Beautiful wildflowers are popping up along the medians of U.S. Hwy. 98 at Inlet Beach, and will continue to prosper throughout the year. More will be showing soon just east of U.S. Hwy. 331. All part of a Department of Transportation (FDOT) wildflower and natures area program.
According to Robert Farley, FDOT District 3 vegetation project manager, assorted varieties of wildflowers will continue to bloom throughout the year.
“The site at Inlet Beach has been sowed with several wildflowers that will emerge and bloom at different seasons and hopefully persist to become a sustainable display. The flowers that are showy now are Cosmos bipinnatus, an annual that is a reliable re-seeder. Emerging under the Cosmos are seedlings of Rudbeckia hirta and Gaillardia pulchella, two native perennials that will bloom later in the season, probably during June-September. We will be monitoring and managing this site for maximum blooming period, with the issue being, of course, the weedy competition that always seems to interfere. Most problematic for this site is the infestation of Common Ragweed, Ambrosia artemisiifolia,” said Farley.

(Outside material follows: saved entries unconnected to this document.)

First-principles data

crystal  symmetry  system  functional  result
YGaAl3N5  Imm2, No. 44  -  DFT-LDA  effective mass of electrons 0.50 m0
MgCd3F8  Immm, No. 71  -  SevenNet-l3i5+D3(BJ) (machine-learned potential)  volume per atom 15 A^3/atom
In3Al2AsSb4  R3m  -2% biaxial strain in the (10-10) plane  DFT (PBEsol)  relative change in the (10-10) interplanar spacing 1.625 %
CdZn5SSe5  Pm, No. 6  -  DFT (PBEsol)  volume per atom 23 A^3/atom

First-principles data

crystal	case	functional	remark	adsorption energy (negative if bound) [eV]
bis(bis(trimethylsilyl)amido)germanium adsorbed on α-cristobalite SiO2(101) with 4.9 single silanols per nm²	non-dissociative adsorption, θ = 0.61 nm⁻²	RPBE-D3//r2SCAN+rVV10	the same calculation in r2SCAN+rVV10 missed its lab check	-0.85
GaEt3 adsorbed on Si(100)-(2×1), with one H on each dimer atom	coverage 0.85 per nm², intact	r2SCAN+rVV10	not checked against measurements	-0.62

“Additional plots have been seeded in the median of U.S. Hwy. 98 just east of the intersection with U.S. Hwy. 331. These have been planted with a perennial mix that includes those previously mentioned with the addition of Coreopsis lanceolata, our state wildflower. It is our plan to increase the wildflower populations along U.S. 98, since it complies with our policy of planning wildflower displays on heavily travelled roadways in rural sections that have long unobstructed rights of way adjacent to conservation areas.”